====== Excerpted passage ======

Confessions of a Food Sneak

By Geneen Roth

 

I used to be a world-class liar about food. When my boyfriend and I would walk together, I'd carry cashews in my left pocket, slide my hand in, grab a few, turn my head to the left, and pop them in my mouth, where I would suck them--on the left side of my mouth, of course--so that he wouldn't know I was eating.

 

Reading this, you might think I was a bit mad. You might think I went to an extraordinary amount of trouble to hide the truth from someone I supposedly loved. You might think I didn't have a lot of self-esteem. And you would be right on all counts.

 

I hear many stories about the lengths to which people go to hide what they eat. Some people suck on potato chips in bed, under the covers, so that no one can hear them crunching. Other people only eat at drive-thru restaurants, where they don't have to face anyone when they order three hamburgers, two milkshakes, and fries. Still others only eat after everybody else in the family goes to sleep.

 

In a recent workshop, one woman explained that she hadn't told her family she was coming to see me because she was afraid they would think she was crazy; that it was another one of her harebrained weight loss schemes. She told me that she eats dinner with them every night and then has a second meal after they go to bed--eating food she wants (chips, ice cream, chocolate) instead of food she thinks they believe she should eat (anything low-cal and healthy). When she goes out to lunch with friends, she eats salads, and then drives to a grocery store to buy everything she wouldn't let herself eat in front of them: cheeses, crackers, cakes...

 

I asked her what would happen if she let herself eat what she really wanted in front of her family and friends. She said she was sure that they would think she was out of control and certain that they would eventually stop loving her. "Is it true," I asked, "that the people who love you would stop loving you if they knew what you really ate?" She paused for a moment, looked down at her body, and said, "Well, geez, I am 75 pounds overweight. I suppose they must realize that I am eating more than salad without dressing three times a day." We both laughed.

 

I asked her if that harsh, judgmental voice belonged to other people or to herself. She said that she had been doing this for so many years, ever since she was a little girl and sneaked Fig Newtons into her bed, that she no longer knew. But one thing she did know is that sneaking feels awful.

 

Yup, it sure does.

 

It's important, if you're a sneaker, to understand that you're doing it for good reasons. If you start beating yourself up because you're sneaking food, you discount the vulnerable, tender parts of yourself that are convinced they can't let themselves be seen. For some reason, you believe that you're not allowed to be yourself, and that being loved depends on hiding and sneaking what you really want. Sneaking food perpetuates the belief that who you really are is unlovable, too intense, and must be hidden. Being sneaky about your feelings means not telling the truth.

 

If you sneak food, chances are you tell other lies. Test my theory: Count the lies you tell about yourself in one day. You will likely be shocked at just how much you omit, distort, exaggerate, or otherwise change the truth to fit what you perceive to be the needs of the moment, from "No, there's nothing bothering me," when a great deal is bothering you, to "Gee, I really didn't eat that much for lunch," when you know that you ate nonstop from lunchtime through dinnertime and are too ashamed to admit the truth.

======

**What is being asked:**
Use the text on sneaking food to answer these questions.
1. In which pocket were the cashews carried on walks with the boyfriend?
2. How many pounds overweight did the woman from the workshop say she was?
3. What did that woman sneak into her bed as a little girl?

====== Provided records ======

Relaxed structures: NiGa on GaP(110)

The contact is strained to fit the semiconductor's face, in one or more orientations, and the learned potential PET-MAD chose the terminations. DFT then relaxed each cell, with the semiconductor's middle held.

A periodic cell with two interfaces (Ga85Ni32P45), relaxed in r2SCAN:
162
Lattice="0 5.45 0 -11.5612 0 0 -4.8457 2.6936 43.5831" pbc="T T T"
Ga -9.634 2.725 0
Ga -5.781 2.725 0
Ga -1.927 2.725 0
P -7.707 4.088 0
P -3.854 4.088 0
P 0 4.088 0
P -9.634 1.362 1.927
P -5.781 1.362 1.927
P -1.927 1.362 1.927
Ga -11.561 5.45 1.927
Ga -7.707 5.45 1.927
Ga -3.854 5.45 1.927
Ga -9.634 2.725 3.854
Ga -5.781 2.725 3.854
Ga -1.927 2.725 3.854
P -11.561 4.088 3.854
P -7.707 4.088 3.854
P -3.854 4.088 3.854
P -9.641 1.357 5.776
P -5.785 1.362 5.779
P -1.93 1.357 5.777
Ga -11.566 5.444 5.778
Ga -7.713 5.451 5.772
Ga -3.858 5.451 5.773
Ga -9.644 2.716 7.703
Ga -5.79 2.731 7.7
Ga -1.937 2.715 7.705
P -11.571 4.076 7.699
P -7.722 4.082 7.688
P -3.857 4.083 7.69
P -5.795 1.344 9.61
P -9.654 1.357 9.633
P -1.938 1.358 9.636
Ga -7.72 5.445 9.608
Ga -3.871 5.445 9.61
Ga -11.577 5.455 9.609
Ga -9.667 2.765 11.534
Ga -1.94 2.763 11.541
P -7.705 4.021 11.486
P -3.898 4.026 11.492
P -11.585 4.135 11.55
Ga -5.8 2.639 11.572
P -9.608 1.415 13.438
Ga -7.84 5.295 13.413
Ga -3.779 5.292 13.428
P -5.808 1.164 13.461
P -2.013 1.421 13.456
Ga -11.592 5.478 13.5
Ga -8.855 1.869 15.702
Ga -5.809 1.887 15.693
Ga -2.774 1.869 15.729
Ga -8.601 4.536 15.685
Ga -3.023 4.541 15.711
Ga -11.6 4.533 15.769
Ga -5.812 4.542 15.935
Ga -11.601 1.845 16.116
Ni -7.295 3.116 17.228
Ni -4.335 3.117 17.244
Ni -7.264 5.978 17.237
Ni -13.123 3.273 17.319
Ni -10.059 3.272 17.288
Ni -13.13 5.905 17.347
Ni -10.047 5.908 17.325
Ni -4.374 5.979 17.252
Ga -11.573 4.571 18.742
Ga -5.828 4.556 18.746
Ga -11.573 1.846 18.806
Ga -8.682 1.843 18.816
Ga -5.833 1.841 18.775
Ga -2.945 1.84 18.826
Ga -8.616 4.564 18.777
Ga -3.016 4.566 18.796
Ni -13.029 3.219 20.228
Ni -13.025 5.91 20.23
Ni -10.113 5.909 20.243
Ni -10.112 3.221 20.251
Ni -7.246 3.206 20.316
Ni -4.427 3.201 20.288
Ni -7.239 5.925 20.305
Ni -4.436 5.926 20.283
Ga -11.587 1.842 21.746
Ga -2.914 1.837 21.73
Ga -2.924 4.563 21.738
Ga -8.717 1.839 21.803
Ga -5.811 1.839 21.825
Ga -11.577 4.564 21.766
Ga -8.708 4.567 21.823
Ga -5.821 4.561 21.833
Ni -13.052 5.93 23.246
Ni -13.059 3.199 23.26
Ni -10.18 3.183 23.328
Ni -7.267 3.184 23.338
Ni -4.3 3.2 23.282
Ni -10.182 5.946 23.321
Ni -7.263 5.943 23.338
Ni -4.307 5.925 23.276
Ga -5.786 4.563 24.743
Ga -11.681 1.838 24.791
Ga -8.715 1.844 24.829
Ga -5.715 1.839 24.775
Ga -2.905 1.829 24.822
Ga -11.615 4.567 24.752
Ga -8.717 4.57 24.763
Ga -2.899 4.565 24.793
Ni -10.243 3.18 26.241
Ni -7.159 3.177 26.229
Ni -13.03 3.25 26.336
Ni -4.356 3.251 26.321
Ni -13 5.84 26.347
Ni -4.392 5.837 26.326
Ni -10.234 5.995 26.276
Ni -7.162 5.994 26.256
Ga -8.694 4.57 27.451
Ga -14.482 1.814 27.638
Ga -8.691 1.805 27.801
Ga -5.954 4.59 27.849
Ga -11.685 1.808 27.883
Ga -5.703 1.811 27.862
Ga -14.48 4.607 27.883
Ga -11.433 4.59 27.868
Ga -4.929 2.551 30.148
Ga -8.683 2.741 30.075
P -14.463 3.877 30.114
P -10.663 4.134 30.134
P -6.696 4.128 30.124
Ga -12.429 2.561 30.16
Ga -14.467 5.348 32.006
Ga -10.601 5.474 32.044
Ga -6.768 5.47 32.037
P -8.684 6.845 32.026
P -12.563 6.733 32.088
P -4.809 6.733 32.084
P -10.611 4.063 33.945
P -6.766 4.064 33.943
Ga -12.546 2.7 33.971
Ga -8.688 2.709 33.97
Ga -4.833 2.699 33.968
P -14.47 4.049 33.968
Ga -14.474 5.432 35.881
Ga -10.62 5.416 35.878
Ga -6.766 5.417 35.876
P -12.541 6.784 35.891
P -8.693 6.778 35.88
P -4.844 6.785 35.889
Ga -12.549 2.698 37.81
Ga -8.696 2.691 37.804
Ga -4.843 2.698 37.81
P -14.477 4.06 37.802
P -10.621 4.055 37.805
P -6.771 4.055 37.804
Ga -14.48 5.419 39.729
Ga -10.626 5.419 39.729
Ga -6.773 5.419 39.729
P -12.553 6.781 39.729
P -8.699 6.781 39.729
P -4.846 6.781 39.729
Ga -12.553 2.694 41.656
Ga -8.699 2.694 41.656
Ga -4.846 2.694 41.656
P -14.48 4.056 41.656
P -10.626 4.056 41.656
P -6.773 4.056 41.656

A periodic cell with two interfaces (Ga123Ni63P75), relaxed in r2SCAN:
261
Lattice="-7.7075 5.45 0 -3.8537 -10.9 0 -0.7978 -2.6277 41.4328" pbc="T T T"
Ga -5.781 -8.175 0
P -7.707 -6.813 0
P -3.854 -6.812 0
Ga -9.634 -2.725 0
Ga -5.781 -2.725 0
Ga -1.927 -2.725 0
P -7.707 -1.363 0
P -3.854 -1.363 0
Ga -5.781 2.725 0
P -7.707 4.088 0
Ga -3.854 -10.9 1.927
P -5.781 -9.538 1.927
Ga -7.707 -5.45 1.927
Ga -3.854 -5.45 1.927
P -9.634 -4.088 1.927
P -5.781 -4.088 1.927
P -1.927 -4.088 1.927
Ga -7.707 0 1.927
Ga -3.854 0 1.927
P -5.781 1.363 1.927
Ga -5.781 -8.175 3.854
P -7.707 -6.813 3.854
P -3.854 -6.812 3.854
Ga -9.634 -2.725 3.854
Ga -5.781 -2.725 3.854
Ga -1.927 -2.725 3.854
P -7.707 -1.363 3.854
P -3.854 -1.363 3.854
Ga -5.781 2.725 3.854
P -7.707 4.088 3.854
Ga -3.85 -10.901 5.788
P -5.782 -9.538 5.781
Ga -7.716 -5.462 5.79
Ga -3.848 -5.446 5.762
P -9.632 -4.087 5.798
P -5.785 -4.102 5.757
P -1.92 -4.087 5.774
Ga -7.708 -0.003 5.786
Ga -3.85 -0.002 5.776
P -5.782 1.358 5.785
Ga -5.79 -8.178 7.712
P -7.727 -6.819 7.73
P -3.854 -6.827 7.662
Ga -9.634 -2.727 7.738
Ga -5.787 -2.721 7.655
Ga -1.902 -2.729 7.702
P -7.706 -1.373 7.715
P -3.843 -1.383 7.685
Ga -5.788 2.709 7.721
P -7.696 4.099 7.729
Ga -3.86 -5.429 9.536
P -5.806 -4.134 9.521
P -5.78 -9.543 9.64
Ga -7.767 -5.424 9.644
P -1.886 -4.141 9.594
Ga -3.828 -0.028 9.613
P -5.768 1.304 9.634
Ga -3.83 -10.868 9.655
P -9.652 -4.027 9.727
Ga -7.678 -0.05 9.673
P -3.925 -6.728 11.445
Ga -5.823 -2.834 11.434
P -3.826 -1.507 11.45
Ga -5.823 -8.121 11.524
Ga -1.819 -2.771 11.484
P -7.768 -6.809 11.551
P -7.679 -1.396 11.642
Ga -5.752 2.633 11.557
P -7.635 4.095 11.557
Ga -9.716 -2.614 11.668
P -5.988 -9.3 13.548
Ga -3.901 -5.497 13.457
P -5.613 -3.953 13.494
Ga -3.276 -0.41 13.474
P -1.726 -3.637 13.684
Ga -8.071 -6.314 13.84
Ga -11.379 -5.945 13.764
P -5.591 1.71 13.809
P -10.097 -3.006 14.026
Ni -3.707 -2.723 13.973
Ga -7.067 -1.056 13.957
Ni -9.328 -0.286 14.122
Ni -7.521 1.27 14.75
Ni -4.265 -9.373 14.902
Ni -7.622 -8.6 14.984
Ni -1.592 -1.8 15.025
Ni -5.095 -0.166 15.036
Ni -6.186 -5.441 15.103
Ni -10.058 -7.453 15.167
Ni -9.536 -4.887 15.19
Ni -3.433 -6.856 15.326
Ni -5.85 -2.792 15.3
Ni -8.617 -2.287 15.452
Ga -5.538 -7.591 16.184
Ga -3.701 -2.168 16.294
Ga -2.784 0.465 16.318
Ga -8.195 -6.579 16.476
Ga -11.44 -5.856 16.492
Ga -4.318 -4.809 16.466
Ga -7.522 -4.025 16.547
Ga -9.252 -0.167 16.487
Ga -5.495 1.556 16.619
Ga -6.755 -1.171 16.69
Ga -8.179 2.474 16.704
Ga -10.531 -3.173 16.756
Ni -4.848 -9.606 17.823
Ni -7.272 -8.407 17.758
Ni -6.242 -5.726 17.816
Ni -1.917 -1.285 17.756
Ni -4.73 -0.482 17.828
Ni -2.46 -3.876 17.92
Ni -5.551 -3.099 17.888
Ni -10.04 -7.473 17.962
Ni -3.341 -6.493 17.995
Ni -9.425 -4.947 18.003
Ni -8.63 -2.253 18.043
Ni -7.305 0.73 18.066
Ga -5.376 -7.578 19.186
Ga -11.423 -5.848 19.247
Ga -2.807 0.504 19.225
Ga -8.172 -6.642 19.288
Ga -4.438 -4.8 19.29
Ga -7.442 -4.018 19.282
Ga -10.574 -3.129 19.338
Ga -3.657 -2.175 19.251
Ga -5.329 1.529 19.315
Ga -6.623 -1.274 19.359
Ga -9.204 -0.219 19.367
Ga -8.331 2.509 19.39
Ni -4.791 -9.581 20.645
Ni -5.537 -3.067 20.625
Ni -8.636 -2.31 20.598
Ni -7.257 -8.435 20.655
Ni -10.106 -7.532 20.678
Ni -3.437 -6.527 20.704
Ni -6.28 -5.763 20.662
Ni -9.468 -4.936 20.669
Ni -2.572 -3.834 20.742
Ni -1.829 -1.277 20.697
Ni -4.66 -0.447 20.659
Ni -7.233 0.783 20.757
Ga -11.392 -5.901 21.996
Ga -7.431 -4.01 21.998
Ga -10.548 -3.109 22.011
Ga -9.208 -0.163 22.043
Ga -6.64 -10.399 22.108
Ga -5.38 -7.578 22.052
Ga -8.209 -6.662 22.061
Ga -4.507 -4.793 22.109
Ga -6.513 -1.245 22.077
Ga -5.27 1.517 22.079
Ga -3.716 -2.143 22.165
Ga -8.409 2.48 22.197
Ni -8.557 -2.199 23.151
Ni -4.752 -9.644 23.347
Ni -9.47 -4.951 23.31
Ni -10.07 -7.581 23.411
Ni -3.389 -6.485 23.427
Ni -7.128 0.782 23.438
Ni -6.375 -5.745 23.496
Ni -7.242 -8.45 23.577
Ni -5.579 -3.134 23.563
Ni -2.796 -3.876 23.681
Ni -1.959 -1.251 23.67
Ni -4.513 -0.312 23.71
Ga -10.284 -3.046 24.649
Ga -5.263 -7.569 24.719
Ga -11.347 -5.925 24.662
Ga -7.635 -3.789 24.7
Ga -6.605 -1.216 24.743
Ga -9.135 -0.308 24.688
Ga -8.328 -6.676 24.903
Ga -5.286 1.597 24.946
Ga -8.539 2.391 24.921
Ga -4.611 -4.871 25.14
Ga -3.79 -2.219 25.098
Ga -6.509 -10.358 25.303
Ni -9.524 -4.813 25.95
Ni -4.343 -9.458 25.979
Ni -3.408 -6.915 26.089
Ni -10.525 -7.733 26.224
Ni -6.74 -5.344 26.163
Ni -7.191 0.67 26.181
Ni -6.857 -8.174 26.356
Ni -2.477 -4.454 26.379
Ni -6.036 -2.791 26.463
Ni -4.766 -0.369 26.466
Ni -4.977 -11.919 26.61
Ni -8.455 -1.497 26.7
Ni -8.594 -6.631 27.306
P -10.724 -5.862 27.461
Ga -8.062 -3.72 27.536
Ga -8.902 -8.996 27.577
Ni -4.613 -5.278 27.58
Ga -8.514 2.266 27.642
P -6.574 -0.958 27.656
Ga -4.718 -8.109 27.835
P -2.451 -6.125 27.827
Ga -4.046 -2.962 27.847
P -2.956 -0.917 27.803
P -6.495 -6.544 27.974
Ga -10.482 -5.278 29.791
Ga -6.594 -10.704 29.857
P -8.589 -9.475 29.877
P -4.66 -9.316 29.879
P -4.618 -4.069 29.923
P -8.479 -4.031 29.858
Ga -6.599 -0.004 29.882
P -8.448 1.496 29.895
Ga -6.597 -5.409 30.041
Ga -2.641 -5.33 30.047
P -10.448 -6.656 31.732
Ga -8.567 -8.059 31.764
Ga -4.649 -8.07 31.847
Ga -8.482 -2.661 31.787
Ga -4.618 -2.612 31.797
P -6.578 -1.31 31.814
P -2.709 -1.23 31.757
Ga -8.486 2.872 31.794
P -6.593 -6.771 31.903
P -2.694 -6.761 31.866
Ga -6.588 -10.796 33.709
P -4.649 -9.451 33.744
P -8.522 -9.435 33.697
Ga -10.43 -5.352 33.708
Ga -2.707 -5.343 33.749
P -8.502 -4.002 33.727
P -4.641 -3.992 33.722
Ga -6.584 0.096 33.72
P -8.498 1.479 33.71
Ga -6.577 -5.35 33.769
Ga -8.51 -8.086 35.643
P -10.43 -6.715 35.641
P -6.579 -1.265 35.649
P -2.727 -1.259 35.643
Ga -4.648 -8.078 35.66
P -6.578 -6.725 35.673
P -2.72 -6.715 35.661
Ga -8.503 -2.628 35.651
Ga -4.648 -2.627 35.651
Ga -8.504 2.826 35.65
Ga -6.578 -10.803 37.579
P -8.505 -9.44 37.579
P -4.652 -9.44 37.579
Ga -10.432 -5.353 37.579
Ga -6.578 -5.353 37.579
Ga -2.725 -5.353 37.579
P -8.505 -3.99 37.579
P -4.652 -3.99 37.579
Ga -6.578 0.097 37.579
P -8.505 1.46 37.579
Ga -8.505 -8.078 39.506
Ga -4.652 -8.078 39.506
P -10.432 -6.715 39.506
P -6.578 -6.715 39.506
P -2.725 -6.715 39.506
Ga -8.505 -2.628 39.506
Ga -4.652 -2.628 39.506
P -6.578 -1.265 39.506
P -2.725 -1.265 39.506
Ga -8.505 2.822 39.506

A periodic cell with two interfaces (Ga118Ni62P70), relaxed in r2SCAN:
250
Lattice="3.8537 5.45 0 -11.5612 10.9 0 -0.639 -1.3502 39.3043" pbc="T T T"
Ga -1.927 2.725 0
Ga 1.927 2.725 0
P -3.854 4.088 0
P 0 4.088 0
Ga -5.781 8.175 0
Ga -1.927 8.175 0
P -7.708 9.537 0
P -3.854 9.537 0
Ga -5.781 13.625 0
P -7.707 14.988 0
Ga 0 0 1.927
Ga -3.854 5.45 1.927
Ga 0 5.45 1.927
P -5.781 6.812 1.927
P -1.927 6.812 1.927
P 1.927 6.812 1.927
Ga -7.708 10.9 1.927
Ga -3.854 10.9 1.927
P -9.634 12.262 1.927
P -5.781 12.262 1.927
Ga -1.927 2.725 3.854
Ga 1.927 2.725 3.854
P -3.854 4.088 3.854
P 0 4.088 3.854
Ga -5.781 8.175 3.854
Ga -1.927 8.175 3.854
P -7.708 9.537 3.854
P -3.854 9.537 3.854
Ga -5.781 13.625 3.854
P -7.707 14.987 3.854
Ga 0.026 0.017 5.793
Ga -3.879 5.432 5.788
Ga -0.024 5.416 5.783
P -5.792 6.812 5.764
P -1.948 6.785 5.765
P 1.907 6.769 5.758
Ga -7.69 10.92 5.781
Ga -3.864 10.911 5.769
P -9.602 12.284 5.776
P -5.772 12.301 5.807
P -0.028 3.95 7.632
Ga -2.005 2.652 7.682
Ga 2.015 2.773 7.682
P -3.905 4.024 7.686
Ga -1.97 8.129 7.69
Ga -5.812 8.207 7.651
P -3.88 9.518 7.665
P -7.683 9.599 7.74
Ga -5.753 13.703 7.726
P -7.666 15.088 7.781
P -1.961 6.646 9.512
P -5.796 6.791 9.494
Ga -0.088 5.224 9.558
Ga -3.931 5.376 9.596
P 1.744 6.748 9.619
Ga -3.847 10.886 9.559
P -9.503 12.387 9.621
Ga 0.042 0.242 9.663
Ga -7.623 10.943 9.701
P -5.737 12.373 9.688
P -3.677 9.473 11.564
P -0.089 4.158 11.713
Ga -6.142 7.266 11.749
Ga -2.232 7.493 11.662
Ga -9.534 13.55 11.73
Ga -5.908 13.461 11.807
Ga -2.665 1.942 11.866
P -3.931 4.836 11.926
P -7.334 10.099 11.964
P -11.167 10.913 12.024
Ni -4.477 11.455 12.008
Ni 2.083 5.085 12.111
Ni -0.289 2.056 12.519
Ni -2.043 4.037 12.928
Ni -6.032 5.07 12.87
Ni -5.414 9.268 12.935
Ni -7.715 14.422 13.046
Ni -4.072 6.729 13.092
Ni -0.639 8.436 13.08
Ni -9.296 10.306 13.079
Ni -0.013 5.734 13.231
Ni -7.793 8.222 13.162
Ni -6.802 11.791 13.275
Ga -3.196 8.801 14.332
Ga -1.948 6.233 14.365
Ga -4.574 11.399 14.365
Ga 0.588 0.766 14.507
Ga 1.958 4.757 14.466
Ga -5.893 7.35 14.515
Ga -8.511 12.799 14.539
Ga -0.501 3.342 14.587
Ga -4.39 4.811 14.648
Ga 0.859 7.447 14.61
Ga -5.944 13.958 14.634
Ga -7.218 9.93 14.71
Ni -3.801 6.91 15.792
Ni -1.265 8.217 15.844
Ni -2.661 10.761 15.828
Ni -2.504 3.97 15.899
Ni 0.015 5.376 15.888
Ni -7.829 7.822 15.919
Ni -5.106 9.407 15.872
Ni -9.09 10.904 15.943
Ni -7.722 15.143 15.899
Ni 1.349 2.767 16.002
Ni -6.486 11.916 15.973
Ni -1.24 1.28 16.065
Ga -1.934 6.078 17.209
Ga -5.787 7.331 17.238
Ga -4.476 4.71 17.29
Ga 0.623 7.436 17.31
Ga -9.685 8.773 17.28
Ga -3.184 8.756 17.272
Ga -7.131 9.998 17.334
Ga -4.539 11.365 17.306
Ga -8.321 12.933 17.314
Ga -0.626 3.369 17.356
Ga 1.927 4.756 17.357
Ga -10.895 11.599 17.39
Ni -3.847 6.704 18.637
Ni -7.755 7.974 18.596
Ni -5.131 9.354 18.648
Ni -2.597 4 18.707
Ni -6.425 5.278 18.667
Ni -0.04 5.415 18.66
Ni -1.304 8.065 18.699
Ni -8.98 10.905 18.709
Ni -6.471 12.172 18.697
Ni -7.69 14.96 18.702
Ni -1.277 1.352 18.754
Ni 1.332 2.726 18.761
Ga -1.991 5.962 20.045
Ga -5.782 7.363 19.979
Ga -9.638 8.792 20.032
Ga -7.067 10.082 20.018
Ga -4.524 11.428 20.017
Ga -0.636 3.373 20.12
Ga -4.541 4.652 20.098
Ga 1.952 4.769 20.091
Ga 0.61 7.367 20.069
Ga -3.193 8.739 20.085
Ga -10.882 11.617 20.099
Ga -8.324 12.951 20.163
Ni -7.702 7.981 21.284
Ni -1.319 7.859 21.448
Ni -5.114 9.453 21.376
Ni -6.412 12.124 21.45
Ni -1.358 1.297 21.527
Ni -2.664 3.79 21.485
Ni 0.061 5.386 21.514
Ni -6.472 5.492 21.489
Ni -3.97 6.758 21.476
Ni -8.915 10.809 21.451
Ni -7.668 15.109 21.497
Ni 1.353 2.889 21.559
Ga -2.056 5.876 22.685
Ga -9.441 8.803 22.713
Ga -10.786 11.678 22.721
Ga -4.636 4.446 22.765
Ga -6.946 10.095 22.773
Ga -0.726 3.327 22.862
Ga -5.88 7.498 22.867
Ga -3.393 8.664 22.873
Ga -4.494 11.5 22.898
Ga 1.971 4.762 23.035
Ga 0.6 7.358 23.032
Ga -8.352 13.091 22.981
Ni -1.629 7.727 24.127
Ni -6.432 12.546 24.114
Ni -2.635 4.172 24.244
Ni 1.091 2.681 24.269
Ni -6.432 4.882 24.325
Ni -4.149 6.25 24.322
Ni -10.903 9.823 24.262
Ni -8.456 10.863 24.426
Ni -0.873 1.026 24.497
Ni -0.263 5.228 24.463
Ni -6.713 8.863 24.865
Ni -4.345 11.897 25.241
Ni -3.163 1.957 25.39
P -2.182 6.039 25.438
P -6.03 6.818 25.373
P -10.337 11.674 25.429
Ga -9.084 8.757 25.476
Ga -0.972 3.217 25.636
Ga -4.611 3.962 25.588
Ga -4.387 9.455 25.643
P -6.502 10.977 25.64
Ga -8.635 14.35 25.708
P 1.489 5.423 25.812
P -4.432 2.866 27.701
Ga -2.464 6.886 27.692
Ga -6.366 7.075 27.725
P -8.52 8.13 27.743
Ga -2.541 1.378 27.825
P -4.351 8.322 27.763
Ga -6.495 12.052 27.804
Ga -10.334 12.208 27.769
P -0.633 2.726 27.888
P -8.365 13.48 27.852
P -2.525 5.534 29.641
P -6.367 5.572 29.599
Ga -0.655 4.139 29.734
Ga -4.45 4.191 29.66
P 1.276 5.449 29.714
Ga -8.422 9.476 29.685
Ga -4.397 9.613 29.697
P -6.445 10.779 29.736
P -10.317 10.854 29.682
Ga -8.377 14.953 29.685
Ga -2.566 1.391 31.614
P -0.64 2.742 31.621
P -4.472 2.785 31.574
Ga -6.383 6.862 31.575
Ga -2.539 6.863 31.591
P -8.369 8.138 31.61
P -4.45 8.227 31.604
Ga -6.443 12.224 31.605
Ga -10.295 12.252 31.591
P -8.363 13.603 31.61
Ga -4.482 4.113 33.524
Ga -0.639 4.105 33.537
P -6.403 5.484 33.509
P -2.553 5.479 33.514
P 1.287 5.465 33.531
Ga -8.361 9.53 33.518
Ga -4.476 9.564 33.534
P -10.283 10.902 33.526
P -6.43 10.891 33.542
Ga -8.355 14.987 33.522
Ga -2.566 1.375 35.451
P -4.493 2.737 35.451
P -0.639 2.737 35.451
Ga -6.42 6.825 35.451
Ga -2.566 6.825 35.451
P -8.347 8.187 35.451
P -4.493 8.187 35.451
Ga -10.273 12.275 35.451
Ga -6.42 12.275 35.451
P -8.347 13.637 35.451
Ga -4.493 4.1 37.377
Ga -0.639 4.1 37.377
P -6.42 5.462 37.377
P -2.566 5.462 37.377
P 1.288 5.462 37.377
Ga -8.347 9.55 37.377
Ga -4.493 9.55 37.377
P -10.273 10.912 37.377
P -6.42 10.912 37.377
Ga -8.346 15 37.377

======

**Solution for this exercise:**
1. The cashews were carried in the left pocket.
2. She said she was 75 pounds overweight.
3. She sneaked Fig Newtons into her bed.